Specific Example of Assessment Processing

[0065] A specific example of the assessment processing S16 included in the reward setting method S1 illustrated in FIG. 2 will be described with reference to FIG. 5.

[0066] In the assessment processing S16 according to the present specific example, the controller 12 of the computer 1 calculates the review ability c=f(a, c) using a function f(a, b) determined in advance in which the review efficiency a and the review accuracy b are input and the review ability c is output.

[0067] As the function f(a, b), for example, a linear function f(a, b)=a+b as illustrated in FIG. 5A may be used, or a non-linear function f (a, b)={a.sup.2+b.sup.2}.sup.1/2 as illustrated in FIG. 5B may be used. The function is not particularly limited, if the function is such that as the review efficiency a is higher and the review accuracy b is higher, the review ability c becomes higher, and, as the review efficiency a is lower and the review accuracy b is lower, the review ability c becomes lower.

Specific Example of Calculation Processing

[0068] A specific example of the calculation processing S17 included in the reward setting method S1 illustrated in FIG. 2 will be described with reference to FIG. 6.
════════
* [Work instructions]:
1) List every distinct figure label cited in the patent excerpt on assessment processing, in order of first appearance.
2) For each statement, indicate yes or no according to whether it agrees with the patent excerpt on assessment processing, and quote the deciding words: (a) the controller 12 belongs to the computer 1; (b) the non-linear function is illustrated in FIG. 5A; (c) the calculation processing S17 is included in the reward setting method S1.

* [Data section]:
════════
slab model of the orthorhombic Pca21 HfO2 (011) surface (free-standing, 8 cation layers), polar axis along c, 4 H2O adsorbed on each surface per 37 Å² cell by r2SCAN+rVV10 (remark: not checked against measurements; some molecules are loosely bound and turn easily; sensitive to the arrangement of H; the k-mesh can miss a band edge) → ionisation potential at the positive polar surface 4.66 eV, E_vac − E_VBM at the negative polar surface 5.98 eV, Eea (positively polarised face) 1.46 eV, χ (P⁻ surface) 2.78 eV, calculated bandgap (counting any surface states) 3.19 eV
════════
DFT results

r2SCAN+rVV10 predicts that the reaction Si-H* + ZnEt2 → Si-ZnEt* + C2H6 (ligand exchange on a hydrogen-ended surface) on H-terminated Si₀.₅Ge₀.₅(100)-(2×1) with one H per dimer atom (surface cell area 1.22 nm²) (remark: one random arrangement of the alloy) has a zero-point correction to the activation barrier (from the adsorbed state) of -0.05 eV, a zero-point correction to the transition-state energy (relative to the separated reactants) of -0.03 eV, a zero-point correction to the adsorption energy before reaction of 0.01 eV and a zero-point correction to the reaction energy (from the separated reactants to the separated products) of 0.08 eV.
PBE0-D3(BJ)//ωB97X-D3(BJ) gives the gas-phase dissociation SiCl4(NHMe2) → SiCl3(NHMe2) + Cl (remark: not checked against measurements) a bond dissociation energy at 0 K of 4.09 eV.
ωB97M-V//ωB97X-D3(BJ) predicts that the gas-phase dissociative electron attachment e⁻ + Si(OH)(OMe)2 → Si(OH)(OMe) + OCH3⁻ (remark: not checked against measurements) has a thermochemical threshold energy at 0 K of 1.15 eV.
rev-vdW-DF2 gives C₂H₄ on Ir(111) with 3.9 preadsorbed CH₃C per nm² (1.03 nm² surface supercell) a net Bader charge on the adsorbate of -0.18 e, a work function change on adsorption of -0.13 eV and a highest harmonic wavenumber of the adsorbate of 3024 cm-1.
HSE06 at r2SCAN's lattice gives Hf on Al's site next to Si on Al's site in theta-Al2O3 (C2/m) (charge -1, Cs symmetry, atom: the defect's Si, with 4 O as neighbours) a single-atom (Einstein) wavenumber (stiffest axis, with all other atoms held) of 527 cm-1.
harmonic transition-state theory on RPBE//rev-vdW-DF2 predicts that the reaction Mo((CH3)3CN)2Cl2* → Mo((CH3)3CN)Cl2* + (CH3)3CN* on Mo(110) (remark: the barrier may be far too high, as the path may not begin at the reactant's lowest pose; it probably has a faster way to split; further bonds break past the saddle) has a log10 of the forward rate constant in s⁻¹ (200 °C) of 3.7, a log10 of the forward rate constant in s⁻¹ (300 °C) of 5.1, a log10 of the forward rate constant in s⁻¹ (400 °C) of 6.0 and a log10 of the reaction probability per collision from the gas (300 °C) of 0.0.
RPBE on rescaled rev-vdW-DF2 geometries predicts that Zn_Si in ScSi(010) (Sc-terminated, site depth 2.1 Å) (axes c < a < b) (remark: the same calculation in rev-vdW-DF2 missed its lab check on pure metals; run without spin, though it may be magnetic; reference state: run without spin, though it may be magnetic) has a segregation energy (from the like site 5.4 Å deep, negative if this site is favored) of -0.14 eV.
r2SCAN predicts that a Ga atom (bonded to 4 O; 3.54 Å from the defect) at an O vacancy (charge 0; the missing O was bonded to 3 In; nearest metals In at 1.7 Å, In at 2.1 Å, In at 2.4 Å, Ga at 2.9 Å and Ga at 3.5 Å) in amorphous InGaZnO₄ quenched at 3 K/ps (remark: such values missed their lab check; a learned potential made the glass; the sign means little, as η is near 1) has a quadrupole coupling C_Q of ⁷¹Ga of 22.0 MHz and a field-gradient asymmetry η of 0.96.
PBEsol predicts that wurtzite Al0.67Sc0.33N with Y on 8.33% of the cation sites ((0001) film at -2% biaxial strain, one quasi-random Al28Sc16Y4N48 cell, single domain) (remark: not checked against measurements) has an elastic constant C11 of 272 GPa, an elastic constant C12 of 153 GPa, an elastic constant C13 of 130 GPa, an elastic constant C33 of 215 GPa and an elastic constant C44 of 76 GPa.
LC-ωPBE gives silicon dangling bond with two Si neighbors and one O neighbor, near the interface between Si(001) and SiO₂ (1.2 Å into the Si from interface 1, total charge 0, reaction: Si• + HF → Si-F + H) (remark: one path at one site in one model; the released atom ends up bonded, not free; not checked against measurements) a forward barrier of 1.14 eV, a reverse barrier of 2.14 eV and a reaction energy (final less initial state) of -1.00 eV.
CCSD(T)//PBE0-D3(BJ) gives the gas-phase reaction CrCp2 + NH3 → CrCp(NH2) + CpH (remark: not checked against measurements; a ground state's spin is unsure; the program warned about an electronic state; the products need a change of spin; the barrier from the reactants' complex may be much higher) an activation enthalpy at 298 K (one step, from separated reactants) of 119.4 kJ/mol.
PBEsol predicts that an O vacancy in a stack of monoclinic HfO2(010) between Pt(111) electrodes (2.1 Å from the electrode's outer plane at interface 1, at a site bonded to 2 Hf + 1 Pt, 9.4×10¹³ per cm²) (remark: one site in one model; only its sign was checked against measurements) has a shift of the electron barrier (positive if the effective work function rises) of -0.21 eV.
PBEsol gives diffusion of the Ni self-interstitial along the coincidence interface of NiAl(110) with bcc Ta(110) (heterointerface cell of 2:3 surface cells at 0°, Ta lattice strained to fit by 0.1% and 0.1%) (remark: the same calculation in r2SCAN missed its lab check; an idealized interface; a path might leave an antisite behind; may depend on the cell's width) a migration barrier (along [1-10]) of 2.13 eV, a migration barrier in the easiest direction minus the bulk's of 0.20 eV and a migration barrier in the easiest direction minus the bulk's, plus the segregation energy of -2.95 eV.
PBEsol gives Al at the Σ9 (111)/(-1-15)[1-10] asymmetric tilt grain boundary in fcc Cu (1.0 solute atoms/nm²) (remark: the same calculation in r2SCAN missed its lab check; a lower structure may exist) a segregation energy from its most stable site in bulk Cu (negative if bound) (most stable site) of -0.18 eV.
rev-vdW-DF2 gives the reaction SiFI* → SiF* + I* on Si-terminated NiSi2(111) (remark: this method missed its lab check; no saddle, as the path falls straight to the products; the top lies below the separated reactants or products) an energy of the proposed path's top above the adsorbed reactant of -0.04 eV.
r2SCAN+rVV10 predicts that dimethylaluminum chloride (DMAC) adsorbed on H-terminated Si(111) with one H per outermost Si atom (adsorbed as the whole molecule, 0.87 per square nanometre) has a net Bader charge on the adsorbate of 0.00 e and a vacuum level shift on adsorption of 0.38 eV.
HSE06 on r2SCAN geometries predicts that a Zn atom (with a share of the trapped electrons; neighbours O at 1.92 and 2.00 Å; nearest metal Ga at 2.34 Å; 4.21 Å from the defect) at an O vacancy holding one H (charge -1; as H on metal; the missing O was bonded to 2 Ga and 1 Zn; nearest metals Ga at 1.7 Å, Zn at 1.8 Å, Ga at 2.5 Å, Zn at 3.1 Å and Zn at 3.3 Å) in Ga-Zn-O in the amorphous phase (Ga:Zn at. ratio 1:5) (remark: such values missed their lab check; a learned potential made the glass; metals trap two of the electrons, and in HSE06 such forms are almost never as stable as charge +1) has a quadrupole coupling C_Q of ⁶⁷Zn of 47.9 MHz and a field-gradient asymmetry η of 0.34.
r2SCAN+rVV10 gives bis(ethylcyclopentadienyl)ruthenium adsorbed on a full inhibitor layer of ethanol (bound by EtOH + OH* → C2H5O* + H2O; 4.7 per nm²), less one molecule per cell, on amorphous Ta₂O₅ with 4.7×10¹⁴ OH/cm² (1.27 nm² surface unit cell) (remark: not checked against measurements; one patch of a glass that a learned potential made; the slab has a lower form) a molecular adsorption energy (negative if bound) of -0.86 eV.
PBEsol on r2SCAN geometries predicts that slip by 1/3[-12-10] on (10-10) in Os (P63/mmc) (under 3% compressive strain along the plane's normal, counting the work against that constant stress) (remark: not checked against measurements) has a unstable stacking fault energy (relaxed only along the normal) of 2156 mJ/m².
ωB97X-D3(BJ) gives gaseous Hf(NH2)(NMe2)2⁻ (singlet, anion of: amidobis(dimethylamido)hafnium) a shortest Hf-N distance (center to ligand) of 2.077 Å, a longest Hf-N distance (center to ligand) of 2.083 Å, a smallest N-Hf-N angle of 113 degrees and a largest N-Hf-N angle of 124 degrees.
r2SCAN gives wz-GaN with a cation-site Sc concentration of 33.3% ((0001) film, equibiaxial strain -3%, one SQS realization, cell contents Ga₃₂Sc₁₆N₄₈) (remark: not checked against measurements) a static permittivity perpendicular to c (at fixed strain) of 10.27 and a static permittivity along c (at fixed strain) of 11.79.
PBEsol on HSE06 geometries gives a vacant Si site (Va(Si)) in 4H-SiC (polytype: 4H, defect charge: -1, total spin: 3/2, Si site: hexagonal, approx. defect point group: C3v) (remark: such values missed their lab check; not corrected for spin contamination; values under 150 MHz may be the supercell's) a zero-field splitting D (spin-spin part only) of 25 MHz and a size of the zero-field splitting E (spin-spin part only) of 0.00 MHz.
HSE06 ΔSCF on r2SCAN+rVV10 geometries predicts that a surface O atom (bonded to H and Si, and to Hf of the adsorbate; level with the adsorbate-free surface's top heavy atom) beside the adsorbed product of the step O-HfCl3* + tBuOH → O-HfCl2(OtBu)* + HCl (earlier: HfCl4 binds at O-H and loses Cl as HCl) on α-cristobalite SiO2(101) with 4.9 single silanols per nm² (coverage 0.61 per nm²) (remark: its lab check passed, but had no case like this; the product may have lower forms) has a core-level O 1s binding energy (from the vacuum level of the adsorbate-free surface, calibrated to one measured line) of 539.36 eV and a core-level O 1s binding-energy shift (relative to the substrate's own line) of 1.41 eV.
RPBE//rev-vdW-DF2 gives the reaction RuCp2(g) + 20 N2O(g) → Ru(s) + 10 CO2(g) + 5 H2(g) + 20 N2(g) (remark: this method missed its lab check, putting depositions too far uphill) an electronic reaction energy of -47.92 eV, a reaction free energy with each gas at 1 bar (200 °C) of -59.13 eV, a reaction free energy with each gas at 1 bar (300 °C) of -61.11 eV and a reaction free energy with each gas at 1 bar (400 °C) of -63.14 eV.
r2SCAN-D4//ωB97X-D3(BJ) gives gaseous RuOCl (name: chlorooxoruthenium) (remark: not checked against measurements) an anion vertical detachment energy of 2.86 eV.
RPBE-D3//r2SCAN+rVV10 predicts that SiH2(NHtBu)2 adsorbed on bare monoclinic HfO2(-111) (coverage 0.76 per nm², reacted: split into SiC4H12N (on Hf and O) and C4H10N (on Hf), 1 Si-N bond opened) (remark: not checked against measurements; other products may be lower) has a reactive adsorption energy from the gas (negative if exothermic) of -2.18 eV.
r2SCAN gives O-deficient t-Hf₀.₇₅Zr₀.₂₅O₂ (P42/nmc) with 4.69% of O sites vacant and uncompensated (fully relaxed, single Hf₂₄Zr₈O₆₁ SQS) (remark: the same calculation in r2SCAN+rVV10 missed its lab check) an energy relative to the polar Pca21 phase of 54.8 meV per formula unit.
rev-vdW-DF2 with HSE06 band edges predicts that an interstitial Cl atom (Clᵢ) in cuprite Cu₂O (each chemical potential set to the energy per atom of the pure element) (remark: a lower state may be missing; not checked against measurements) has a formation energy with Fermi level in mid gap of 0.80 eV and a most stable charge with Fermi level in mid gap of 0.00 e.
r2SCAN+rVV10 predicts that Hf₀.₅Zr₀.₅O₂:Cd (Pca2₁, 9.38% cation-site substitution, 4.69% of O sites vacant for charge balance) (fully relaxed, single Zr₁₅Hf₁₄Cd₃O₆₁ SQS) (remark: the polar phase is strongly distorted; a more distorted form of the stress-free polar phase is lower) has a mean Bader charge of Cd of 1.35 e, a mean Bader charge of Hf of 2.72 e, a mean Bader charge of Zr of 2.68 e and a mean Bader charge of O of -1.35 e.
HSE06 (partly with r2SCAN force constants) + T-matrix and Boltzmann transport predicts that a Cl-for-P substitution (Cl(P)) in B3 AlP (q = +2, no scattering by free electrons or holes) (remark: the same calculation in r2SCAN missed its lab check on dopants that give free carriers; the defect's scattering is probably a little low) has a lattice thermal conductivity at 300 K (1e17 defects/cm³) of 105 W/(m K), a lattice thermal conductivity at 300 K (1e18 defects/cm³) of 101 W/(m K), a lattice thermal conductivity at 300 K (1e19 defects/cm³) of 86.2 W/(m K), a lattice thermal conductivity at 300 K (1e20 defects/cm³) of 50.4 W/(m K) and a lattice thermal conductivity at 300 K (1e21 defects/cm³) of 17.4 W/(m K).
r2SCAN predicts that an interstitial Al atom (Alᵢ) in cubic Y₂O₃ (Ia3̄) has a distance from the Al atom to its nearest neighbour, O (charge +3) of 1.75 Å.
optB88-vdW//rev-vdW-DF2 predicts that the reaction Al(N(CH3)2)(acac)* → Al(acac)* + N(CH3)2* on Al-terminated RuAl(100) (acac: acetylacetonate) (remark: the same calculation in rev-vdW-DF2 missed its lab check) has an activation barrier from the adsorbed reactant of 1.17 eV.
════════
* [Answers]:
1) FIG. 2, FIG. 5, FIG. 5A, FIG. 5B, FIG. 6

2) (a) Yes: "the controller 12 of the computer 1". (b) No: "a non-linear function f (a, b)={a.sup.2+b.sup.2}.sup.1/2 as illustrated in FIG. 5B". (c) Yes: "the calculation processing S17 included in the reward setting method S1".